◆ **Work instructions**: According to the text on Zakaria's book about education, what subject did Mark Zuckerberg study at Harvard?

◆ **Text excerpt**:
━━━━
The contentious exchange nearly overshadowed the topic of Zakaria’s book: education. His new treatise outlines his idea that America has come to dominate the global marketplace in part because of the broad-based, liberal education program that the nation pioneered. He expresses real concerns in the book that recent attacks on collegiate humanities programs threaten a system that promotes independent thinking and instills innovative problem-solving that nurtures the entrepreneurial spirit.
Zakaria spoke about a number of successful American entrepreneurs, including Steve Jobs, Mark Zuckerberg and Los Angeles philanthropists Lynda and Stewart Resnick. “I had this fascinating conversation with Mark Zuckerberg, who says the key insight that animates Facebook is not technological, but psychological,” Zakaria said. “Before Facebook, the Internet was a land of anonymity. And his bet was that people wanted a forum where they could be themselves.” He pointed out that Zuckerberg studied psychology at Harvard and before that had passionately studied Greek at Phillips Exeter Academy. Zakaria closed his remarks about the new book by referencing early ideas on democracy from ancient Greece: “Because we are creating a revolution in governance, we need to create a revolution in education. If people are going to actually be in charge of their own affairs, they better be educated about it. They need to understand how to govern themselves.”
━━━━
◆ **Data records**:
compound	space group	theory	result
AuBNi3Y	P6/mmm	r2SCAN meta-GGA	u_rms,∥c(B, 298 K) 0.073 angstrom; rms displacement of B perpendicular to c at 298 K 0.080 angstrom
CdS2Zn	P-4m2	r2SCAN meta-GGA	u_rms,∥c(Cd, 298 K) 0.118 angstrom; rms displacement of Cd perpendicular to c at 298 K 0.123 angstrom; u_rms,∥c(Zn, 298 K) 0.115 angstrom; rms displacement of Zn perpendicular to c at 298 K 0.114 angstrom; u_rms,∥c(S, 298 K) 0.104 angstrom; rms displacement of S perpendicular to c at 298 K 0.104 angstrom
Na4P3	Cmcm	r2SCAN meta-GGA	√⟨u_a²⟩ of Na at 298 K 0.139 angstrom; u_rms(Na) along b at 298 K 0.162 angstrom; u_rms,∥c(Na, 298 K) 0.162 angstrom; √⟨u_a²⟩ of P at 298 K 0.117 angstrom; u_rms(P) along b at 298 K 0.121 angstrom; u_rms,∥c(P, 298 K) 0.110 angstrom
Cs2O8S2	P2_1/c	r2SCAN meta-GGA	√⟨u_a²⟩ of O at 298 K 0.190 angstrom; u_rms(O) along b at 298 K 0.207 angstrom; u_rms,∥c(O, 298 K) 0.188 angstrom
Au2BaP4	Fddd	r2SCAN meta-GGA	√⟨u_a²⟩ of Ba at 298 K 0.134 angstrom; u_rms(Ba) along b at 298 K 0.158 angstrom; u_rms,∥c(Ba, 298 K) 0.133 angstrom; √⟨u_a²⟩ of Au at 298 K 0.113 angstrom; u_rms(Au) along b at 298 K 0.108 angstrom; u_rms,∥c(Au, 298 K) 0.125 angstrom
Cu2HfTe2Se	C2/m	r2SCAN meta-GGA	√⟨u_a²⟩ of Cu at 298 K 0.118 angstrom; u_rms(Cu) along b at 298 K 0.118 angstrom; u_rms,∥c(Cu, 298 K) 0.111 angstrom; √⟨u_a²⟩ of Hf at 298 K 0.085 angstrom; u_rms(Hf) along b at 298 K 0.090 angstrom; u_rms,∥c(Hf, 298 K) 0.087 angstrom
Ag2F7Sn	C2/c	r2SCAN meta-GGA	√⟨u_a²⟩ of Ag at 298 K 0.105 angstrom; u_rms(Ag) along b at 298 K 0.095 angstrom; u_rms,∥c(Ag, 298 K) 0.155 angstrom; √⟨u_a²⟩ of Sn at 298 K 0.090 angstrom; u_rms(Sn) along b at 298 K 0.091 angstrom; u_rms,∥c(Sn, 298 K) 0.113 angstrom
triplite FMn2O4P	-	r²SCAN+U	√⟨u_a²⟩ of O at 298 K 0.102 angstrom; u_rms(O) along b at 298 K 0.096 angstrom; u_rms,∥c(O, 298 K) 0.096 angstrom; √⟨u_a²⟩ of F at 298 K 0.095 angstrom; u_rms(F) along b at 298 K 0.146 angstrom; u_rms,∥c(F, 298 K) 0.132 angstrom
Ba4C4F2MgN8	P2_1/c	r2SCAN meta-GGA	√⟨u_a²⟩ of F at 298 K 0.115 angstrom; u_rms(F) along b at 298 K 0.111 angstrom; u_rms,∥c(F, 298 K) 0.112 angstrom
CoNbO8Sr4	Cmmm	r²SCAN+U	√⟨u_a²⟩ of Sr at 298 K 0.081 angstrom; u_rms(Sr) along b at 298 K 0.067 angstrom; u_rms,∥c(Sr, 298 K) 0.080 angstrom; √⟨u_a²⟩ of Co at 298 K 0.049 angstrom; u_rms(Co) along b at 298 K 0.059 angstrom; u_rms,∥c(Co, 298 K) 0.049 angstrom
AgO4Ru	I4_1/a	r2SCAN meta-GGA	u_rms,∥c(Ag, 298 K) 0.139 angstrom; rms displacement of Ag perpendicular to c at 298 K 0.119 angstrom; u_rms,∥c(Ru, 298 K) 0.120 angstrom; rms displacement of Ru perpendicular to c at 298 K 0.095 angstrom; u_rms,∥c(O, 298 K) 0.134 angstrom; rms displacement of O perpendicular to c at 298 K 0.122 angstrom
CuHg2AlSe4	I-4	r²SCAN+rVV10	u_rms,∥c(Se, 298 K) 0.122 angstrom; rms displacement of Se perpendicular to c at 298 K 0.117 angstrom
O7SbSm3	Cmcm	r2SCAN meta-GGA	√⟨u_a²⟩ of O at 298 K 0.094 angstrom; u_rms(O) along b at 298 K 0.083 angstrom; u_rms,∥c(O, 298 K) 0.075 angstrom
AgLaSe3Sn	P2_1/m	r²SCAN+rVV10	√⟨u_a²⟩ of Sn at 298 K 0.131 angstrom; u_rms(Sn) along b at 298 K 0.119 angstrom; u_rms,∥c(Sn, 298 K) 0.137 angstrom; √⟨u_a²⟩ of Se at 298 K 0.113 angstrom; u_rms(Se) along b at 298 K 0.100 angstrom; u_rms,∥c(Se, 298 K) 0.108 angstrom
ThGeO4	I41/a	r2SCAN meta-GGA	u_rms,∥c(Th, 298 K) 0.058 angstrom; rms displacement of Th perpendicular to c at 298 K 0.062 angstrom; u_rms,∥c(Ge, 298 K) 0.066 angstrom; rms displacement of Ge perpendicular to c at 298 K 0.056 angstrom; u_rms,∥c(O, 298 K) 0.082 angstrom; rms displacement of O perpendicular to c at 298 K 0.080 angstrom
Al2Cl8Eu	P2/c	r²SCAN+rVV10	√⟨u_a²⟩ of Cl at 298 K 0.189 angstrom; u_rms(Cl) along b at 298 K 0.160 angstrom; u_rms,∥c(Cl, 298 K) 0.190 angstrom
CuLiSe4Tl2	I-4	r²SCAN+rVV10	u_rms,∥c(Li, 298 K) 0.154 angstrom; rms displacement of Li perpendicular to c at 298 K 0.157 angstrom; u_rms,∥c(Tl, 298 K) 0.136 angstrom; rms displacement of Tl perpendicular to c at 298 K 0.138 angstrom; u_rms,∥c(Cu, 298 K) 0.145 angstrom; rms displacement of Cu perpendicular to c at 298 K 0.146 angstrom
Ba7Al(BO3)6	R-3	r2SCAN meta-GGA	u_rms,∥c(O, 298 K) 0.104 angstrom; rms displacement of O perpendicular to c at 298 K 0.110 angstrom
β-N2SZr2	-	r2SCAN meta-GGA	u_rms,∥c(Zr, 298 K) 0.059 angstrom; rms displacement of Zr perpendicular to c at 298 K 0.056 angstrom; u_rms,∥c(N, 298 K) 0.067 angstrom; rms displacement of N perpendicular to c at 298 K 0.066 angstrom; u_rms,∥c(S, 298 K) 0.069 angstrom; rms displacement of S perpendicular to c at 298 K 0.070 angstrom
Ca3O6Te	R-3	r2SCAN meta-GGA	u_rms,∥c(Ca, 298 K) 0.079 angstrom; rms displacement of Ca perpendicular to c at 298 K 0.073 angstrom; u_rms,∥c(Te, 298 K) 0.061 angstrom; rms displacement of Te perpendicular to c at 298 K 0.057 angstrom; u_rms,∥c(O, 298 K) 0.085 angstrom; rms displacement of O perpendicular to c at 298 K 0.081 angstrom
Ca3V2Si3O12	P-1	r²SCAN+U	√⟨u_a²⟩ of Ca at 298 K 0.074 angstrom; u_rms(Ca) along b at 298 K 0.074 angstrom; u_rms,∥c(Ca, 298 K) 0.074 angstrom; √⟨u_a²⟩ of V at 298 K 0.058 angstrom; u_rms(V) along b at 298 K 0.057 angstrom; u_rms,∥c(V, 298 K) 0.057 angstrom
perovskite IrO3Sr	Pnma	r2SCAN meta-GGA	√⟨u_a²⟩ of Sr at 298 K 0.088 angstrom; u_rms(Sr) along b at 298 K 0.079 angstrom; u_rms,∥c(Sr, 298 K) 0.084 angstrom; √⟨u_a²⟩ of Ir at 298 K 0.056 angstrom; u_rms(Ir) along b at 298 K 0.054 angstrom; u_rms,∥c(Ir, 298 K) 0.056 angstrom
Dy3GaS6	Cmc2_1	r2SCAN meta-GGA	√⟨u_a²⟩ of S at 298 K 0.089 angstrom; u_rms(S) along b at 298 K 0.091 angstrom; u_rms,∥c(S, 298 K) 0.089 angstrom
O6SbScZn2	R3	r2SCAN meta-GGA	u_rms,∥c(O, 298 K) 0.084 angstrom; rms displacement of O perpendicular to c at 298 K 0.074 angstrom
━━━━
◆ **Output for this task**: Psychology.